I have 2 streams of data and I want to be able to join them for a window of 1 month let's say. When I have a live data everything is fun and super easy with KStream and join. I did something like this;
KStream<String, GenericRecord> stream1 =
builder.stream(Serdes.String(), new CustomizeAvroSerde<>(this.getSchemaRegistryClient(), this.getKafkaPropsMap()), getKafkaConsumerTopic1());
KStream<String, GenericRecord> stream2 =
builder.stream(Serdes.String(), new CustomizeAvroSerde<>(this.getSchemaRegistryClient(), this.getKafkaPropsMap()), getKafkaConsumerTopic2());
long joinWindowSizeMs = 30L * 24L * 60L * 60L * 1000L; // 30 days
KStream<String, GenericRecord> joinStream = stream1.join(stream2,
new ValueJoiner<GenericRecord, GenericRecord, GenericRecord>() {
@Override
public GenericRecord apply(GenericRecord genericRecord, GenericRecord genericRecord2) {
final GenericRecord jonnedRecord = new GenericData.Record(jonnedRecordSchema);
....
....
....
return jonnedRecord;
}
}, JoinWindows.of(joinWindowSizeMs));
The problem appears when I want to do a data replay. let's say I want to re-do these join for the data I have for past 6 months since I am running the pipeline for all data at once kafkaStream will join all the joinable data and it doesn't take the time difference into consideration (which it should only join past one month of data). I am assuming the JoinWindow time is the time we insert data into Kafka topic, am I right?
And how can I change and manipulate this time so I can run my data replay correctly, I mean for re-inserting these past 6 months of data it should take a window of one month for each respective record and join based one that.
This question is not duplicate of How to manage Kafka KStream to Kstream windowed join?, there I asked about how can I can join based on the window of time. here I am talking about data replay. from my understanding during join Kafka take the time that data is inserted to the topic as the time for JoinWindow, so if you want to do the data replay and re-insert the data for 6 month ago kafka take it as a new data which is inserted today and gonna join it with some othrr data that is actually for today which it shouldn't.
Kafka's Streams API uses timestamps returned by TimestampExtractor
to compute joins.

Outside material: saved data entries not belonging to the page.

Relaxed structures: NbPt

In NbPt, every Pt atom was replaced by Ni, Pd or Au. Each began in the structure of NbPt, and the atoms and the lattice relaxed within its symmetry.

NbPt (Pmma), relaxed in LDA (VASP):
{"group": "Pmma", "cell": {"a": 4.566, "b": 2.76, "c": 4.973}, "sites": [["Nb", "2e", 0.25, 0, 0.8224], ["Pt", "2f", 0.25, 0.5, 0.3269]]}

NbPt (Pmma), relaxed in r2SCAN+rVV10 (our DFT code):
{"group": "Pmma", "cell": {"a": 4.612, "b": 2.779, "c": 5.017}, "sites": [["Nb", "2e", 0.25, 0, 0.8211], ["Pt", "2f", 0.25, 0.5, 0.3264]]}

NbPt (Pmma), relaxed in HSE06 (our DFT code):
{"group": "Pmma", "cell": {"a": 4.614, "b": 2.764, "c": 5.023}, "sites": [["Nb", "2e", 0.25, 0, 0.8201], ["Pt", "2f", 0.25, 0.5, 0.3267]]}

NbNi (Pmma), unstable to distortion according to a learned potential, relaxed in LDA (VASP):
{"group": "Pmma", "cell": {"a": 4.292, "b": 2.673, "c": 4.696}, "sites": [["Nb", "2e", 0.25, 0, 0.8054], ["Ni", "2f", 0.25, 0.5, 0.333]]}

NbNi (Pmma), unstable to distortion according to a learned potential, relaxed in HSE06 (our DFT code):
{"group": "Pmma", "cell": {"a": 4.346, "b": 2.662, "c": 4.816}, "sites": [["Nb", "2e", 0.25, 0, 0.8022], ["Ni", "2f", 0.25, 0.5, 0.3357]]}

NbPd (Pmma), unstable to distortion according to a learned potential, relaxed in LDA (VASP):
{"group": "Pmma", "cell": {"a": 4.52, "b": 2.759, "c": 4.962}, "sites": [["Nb", "2e", 0.25, 0, 0.822], ["Pd", "2f", 0.25, 0.5, 0.3313]]}

NbPd (Pmma), unstable to distortion according to a learned potential, relaxed in HSE06 (our DFT code):
{"group": "Pmma", "cell": {"a": 4.558, "b": 2.777, "c": 5.048}, "sites": [["Nb", "2e", 0.25, 0, 0.8215], ["Pd", "2f", 0.25, 0.5, 0.3328]]}

NbAu (Pmma), relaxed in PBEsol (our DFT code):
{"group": "Pmma", "cell": {"a": 4.667, "b": 2.828, "c": 5.121}, "sites": [["Au", "2f", 0.25, 0.5, 0.3386], ["Nb", "2e", 0.25, 0, 0.8354]]}

NbAu (Pmma), relaxed in LDA (VASP):
{"group": "Pmma", "cell": {"a": 4.64, "b": 2.806, "c": 5.093}, "sites": [["Au", "2f", 0.25, 0.5, 0.3388], ["Nb", "2e", 0.25, 0, 0.8357]]}

NbAu (Pmma), relaxed in OFR2 (VASP):
{"group": "Pmma", "cell": {"a": 4.665, "b": 2.839, "c": 5.127}, "sites": [["Au", "2f", 0.25, 0.5, 0.3384], ["Nb", "2e", 0.25, 0, 0.8356]]}

NbAu (Pmma), relaxed in r2SCAN+rVV10 (our DFT code):
{"group": "Pmma", "cell": {"a": 4.677, "b": 2.845, "c": 5.146}, "sites": [["Au", "2f", 0.25, 0.5, 0.339], ["Nb", "2e", 0.25, 0, 0.8357]]}

NbAu (Pmma), relaxed in HSE06 (our DFT code):
{"group": "Pmma", "cell": {"a": 4.687, "b": 2.829, "c": 5.181}, "sites": [["Au", "2f", 0.25, 0.5, 0.3395], ["Nb", "2e", 0.25, 0, 0.8353]]}

NbAu (Pmma), held on the lattice of NbPt, relaxed in r2SCAN (our DFT code):
{"group": "Pmma", "cell": {"a": 4.625, "b": 2.788, "c": 5.034}, "sites": [["Au", "2f", 0.25, 0.5, 0.3392], ["Nb", "2e", 0.25, 0, 0.8358]]}

NbAu (Pmma), held on the lattice of NbPt, relaxed in PBEsol (our DFT code):
{"group": "Pmma", "cell": {"a": 4.591, "b": 2.774, "c": 4.997}, "sites": [["Au", "2f", 0.25, 0.5, 0.3387], ["Nb", "2e", 0.25, 0, 0.8354]]}

NbAu (Pmma), held on the lattice of NbPt, relaxed in LDA (VASP):
{"group": "Pmma", "cell": {"a": 4.566, "b": 2.76, "c": 4.973}, "sites": [["Au", "2f", 0.25, 0.5, 0.3387], ["Nb", "2e", 0.25, 0, 0.8355]]}

NbAu (Pmma), held on the lattice of NbPt, relaxed in HSE06 (our DFT code):
{"group": "Pmma", "cell": {"a": 4.615, "b": 2.764, "c": 5.023}, "sites": [["Au", "2f", 0.25, 0.5, 0.3398], ["Nb", "2e", 0.25, 0, 0.8352]]}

By default, this is the record's embedded metadata timestamp. (c.f. http://docs.confluent.io/current/streams/concepts.html#time)
Per default, KafkaProducer
sets this timestamp to current system time on write. (As an alternative, you can configure brokers on a per-topic basis to overwrite producer-provided timestamps of records with the broker's system time at the time the broker stored the record -- this provides "ingestion time" semantics.)
Thus, it is not a Kafka Streams issue per se.
There are multiple options to tackle the problem:
If your data is already in a topic, you can simply reset your Streams application to reprocess old data. For this, you can use the application reset tool (bin/kafka-streams-application-reset.sh
). You also need to specify auto.offset.reset
policy to earliest
in your Streams app. Check out the docs -- also, it's recommended to read the blog post.
This is the best approach, as you do not need to write data to the topic again.
KafkaProducer producer = new KafkaProducer(...);
producer.send(new ProducerRecord(String topic, Integer partition, Long timestamp, K key, V value));
Thus, if you ingest old data you can set the timestamp explicitly and Kafka Streams will pick it up and compute the join accordingly.